Near the scene of the shooting, at the entrance to the Shati refugee camp, Palestinian Prime Minister Ismail Haniyeh was consulting with Fatah representatives about the document. No progress was reported.
The Hamas takeover of the Palestinian government has led to a cutoff of funds by Israel, the United States and European Union, which list Hamas as a terror organization. The bankrupt government was unable to pay its 165,000 workers, who make up the largest sector in the Palestinian economy.
On Sunday, the Palestine Bank in Gaza said it was opening its ATMs, and the 40,000 lowest-paid workers began withdrawing money. The government said it would give them each 1,500 shekels — about $331 — but the rest of the employees would have to wait.
Dozens lined up at automated teller machines in Gaza City. Bahar Habashi, 43, a father of seven who works as a doorman at a school, said the money would not come close to meeting the needs of his family.
“I don’t think this money will stay in my pocket more than an hour,” he said, “but I am going to spare 50 shekels to buy candy and fresh fruit for my children.”
The costly confrontation over recognition of Israel played out against the background of Israeli plans to set its own border unilaterally if peace negotiations fail. Israel refuses to talk to a Palestinian government headed by a movement that does not accept the Jewish state.
Israeli Prime Minister Ehud Olmert traveled to Egypt on Sunday to discuss the situation with Egyptian President Hosni Mubarak, often a mediator in Israeli-Palestinian disputes.
Mubarak opposes unilateral Israeli steps, and Secretary of State Condoleezza Rice said the Bush administration prefers negotiations. She told CNN on Sunday that the “final status is really something that has to be mutually acceptable” to Israel and the Palestinians.
Olmert repeated his offer to meet Abbas to discuss resumption of peace negotiations, but he did not give a date for what would be the first Israel-Palestinian summit since February 2005.
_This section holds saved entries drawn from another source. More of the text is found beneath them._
DFT results

Si2CSn (Fmm2) (+3% biaxial strain in the (010) plane) was studied in DFT-HSE06, where its theoretical minimum direct energy gap equals 0.258 eV, its elastic strain energy equals 23.84 meV/atom and its half-trace of the in-plane stress tensor (compression negative) equals 6.513 GPa.
Sc2SbBi (#194) (pressurized to 1 GPa) was studied in DFT-r2SCAN, where its volume change equals -1.451 %.
Within HISS, Ir3RuSr8 (#221) (uniaxially strained by -1% along [111]) is found to have a theoretical bandgap energy of 0.00 eV.
Within vdW-DF, ScCsS2 (#166) is found to have a V/N of 27.0 A^3/atom.
Ir4N (#221) was studied in optB86b-vdW, where its V/N equals 13.4 A^3/atom.
GaAgSiSe4 (#82) was studied in DFT-r2SCAN, where its static dielectric constant equals 9.5.
Within DFT-PBEsol, NiVBaP2 (#119) is found to have a bulk modulus B_0 of 82 GPa.
magnesium tetraphosphide (#14) was studied in DFT-r2SCAN, where its V/N equals 19.7 A^3/atom. When it is measured, the volume is 19.46 Å³/atom (diffraction).
ZrPdGe (P-6m2) was studied in DFT-PBEsol, where its heat of formation equals -0.88 eV per atom.
Within DFT-r2SCAN, Li4HF3 (#221) (remark: without LO-TO splitting) is found to have a highest optical phonon frequency at Γ of 982 cm-1.
AlCuAg2 (#99) was studied in MS-B86bl, where its heat of formation equals -0.11 eV per atom.
Within DFT-r2SCAN, NiFe (Cmmm) is found to have a net magnetic moment μ of 1.80 μ_B/atom. Experimentally, Fe0.5Ni0.5 (alloy, Fm-3m) has a saturation moment per atom of 1.56 μB (single crystal, 300 K, disordered, volume magnetization).
K6OPo2 (#164) was studied in DFT-PBEsol, where its m_h* (harmonic average over directions) equals 0.720 m_0, its G_VRH equals 10.13 GPa, its VRH Young's modulus equals 25.17 GPa, its second-order elastic constant C11 equals 31.44 GPa and its second-order elastic constant C12 equals 8.35 GPa.
PtWNb6 (#139) was studied in MACE-MPA-0 (machine-learned potential) (remark: without LO-TO splitting), where its highest optical phonon frequency at Γ equals 230 cm-1.
CuMgAs (#194) was studied in vdW-DF3-opt1, where its heat of formation equals -0.29 eV per atom.
PbBaTe2 (#160) was studied in DFT-HSE06, where its electron band mass equals 0.23 m_0.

Meep, on r2SCAN+U with the gap of HSE06 predicts that Ti2O2Te (space group P4_2/nmc) (gap: HSE06, wavelength: 225, period: 100, width: 30, height: 150) has a wire-grid extinction ratio at 225 nm of 54.9 dB and a wire-grid transmittance at 225 nm of 36 %.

“I really hope that our Palestinian partners will take advantage of this opportunity and will implement all their commitments so that it will be possible to proceed according to the ’road map,”’ Olmert said, referring to the U.S.-backed peace plan.
Mubarak and Olmert said they agreed negotiations must be pursued.
Palestinians, meanwhile, were focused on their internal disputes.
Haniyeh rejected Abbas’ deadline for the referendum, calling the proposal illegal. That set up a head-on political confrontation between Hamas and Fatah.
“The local basic law and the advice which we got from experts in international law say that referendums are not permitted on the Palestinian land,” Haniyeh said.
A poll released last week showed that nearly 90 percent of Palestinians favor the prisoners’ agreement. Al-Ahmad said Abbas would consider calling elections for president and parliament if Hamas did not abide by the results of a referendum.
Hamas, formed in 1987 at the beginning of a Palestinian uprising against Israeli occupation, holds that the Middle East must be entirely Islamic. Jews can live in the region only under Islamic rule, not in an independent state.
Hamas has killed hundreds of Israelis in attacks since the violence resumed in 2000.